SPEECH – A Natural History

Francisco Gaona, Author
Brook Nestor, Editor & Collaborator 

ibidem Verlag Press, Hanover, Germany
Columbia University Press (US distribution)

There is no fact in nature which does not carry the whole sense of nature. ~ Emerson

Order based on order ~ Erwin Schrödinger

The complexity of language and consequent difficulty in tracing its evolution was an immediate concern at the beginning of my endeavor. My approach was to study speech at its simplest manifestation, as the yet unelaborated invention of humankind in its infancy. First beginnings are simple, and my attempt an explanation that would suit the times and the subject matter: the invention of a new mode of vocalized acoustic information exchange. Such like vocalized exchange in the form of referential signal calls was already extant and the correspondence seemed fertile ground for investigation of a possible evolutionary transformation from signal cries to syllabic phonic utterances. In Isomerism and the isomeric reordering of acoustic frequency elements I discerned the likely solution to the evolution of speech.

My study offers a new approach to the evolution of speech as an isomeric acoustic reordering of the signal call elements of non-human animals and early hominins in their vocalized referential utterances. The calls were (and continue to be): vowel-like tonal harmonic frequencies (howls, wails, ululations; in marine mammals, dolphins’ tonal whistles and humpback whales’ sustained tonal melodic sequences); mixed harmonic and inharmonic frequencies (grunts and snarls); inharmonic consonant-like noise elements (sss, pfft, etc., and the sperm whales’ inharmonic preconsonantal clicks). The fact that vocalized signal calls were already uttered largely in protosyllabic form is a significant factor (caw-caw, woof-woof, tweet-tweet, yip-yip, etc.). In sum, the intermittent referential tones and noises of these proto-syllabic utterances were the preparatory sounds of the isomerically transformed, syllabically bonded vowels and consonants of human speech.

The isomeric principle states that when two physical phenomena share identical part elements in varied arrangement, a transformative reordering has been operative in the diversification. Prime examples are the hardest and softest minerals of the carbon group, diamond and graphite. My study extends the applicability of the isomeric principle to include acoustic frequency phenomena to account for the developmental transformation of vocalized referential signal utterances into syllabic phonological lexical entities. In the evolution of speech, it created an entirely new optimized means of information exchange: signal cries are asystematic, idiosyncratic utterances in circumscribed surroundings in structural and constructive contrast to the systematical multiplicity of lexical diversification by means of a primal generative formula: the universal systematic codification of all possible phenomena—the speech code.
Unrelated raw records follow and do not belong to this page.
monoclinic Mg3GeO4 (space group Cm, monoclinic) / rev-vdW-DF2 / lowest optical phonon at the zone centre (negative if imaginary) -149.0 cm⁻¹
Computed values

orthorhombic ordered Cs<sub>0.9375</sub>Na<sub>0.0625</sub>CaIBr<sub>2</sub> [Fmm2] was studied in r2SCAN0, where its magnetic moment equals 0.0 μB/atom.

orthorhombic Cd<sub>2</sub>HoNaO<sub>4</sub> [Cmmm] was studied in DFT (r2SCAN) (remark: 4f moments left out), where its magnetic moment equals 0.0 μB/atom.

orthorhombic Ga<sub>32</sub>As<sub>8</sub>P<sub>23</sub>N [C222] was studied in r2SCANh, where its magnetic moment equals 0.0 μB/atom.

Within HSE06+D3, GaAlTe2 [P63mc] is found to have a magnetic moment of 0.0 μB/atom.

Within DFT (r2SCAN), trigonal Ti<sub>9</sub>Si<sub>2</sub>C<sub>6</sub> [P-31m] is found to have a magnetic moment of 0.0 μB/atom.

Within hybrid DFT (HSE06), tetragonal CdCa<sub>2</sub>SrO<sub>4</sub> [I4/mmm] is found to have a magnetic moment of 0.0 μB/atom.

tetragonal LiCsO [P4/nmm] was studied in optB86b-vdW, where its magnetic moment equals 0.0 μB/atom.

Within DFT (r2SCAN), cubic Cs<sub>2</sub>B<sub>12</sub>H<sub>12</sub> [Fm-3] is found to have a magnetic moment of 0.0 μB/atom.

Within DFT (PBEsol), Ca8PbCu7F32 [Cmmm] is found to have a magnetic moment of 0.0 μB/atom.

orthorhombic IrCe<sub>4</sub>O<sub>9</sub> [Fmmm] was studied in DFT (r2SCAN) (remark: the magnetic order is undecided), where its magnetic moment equals 0.1 μB/atom.

Within DFT (r2SCAN), orthorhombic ScLuO<sub>3</sub> [Pnma] is found to have a magnetic moment of 0.0 μB/atom.

tetragonal Y<sub>4</sub>ON<sub>3</sub> [P4/mmm] was studied in DFT (r2SCAN), where its magnetic moment equals 0.0 μB/atom.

For the evolution of speech, isomeric transformation was concurrently a functional reordering and a generative methodization. “In the structural economy of Nature, isomerism is not an exception, it is the rule…the isomeric difference in construction is enough…for an entirely different way of functioning.” (E. Schrödinger) This new way of functioning as the result of isomeric reordering became the distinguishing feature of speech. In contrast to the idiosyncratic acoustic frequency structure of individual signal calls, isomerism produced an ordered set in which each syllabic utterance was uniformly structured: the tonal segments (vowels and vowel equivalents) invariably occupied the wave crest, with the optional atonal and semitonal segments (consonants) appearing at the rising and descending margins of the wave. The stability of the set made its methodical reiteration possible, while the marginal segments provided the capacity for combinatory construction. Combinatory permutation and syllable-to-syllable addition characterize the generative systematic process of word construction.

I was concurrently drawn to the notion that cognitive anticipations of speech would provide the basis for its complex symbolic and syntagmatic elaboration. In this respect, I singled out the following:

  •  tracking: the recognition of signs and sign representation in the process of tracking and trailing
    in the hunt—a veritable early morphology of symbolic representation;
  • the Interval: the discovery of the sub-divisible Interval in the context of ritualized collective
    motion and vocalization as a method of configural design in choreography, scalar composition
    in music and intermittent syllabic vocalization in speech was a crucial anticipatory discovery
    contributing to the evolution of speech;
  • kinship: at the early stages of social organization, the reworking of the dual-kinship system of
    anthropoid apes and early hominins into a single kin-centered hierarchical structure of descent
    from a common ancestor involved a number of cognitive features precursive of speech:
    —graded categorization
    —a pre-abstractive conceptualization of unity and diversity of parts
    —the notions of present, past and future
    —as the archetype of syntagmatic order, the scheme of kin organization is a precursor of the syntax of speech.

The reconsideration and re-evaluation of the syllabic component of speech led me to the conclusion of its primacy as the first word and generative prototype of word construction.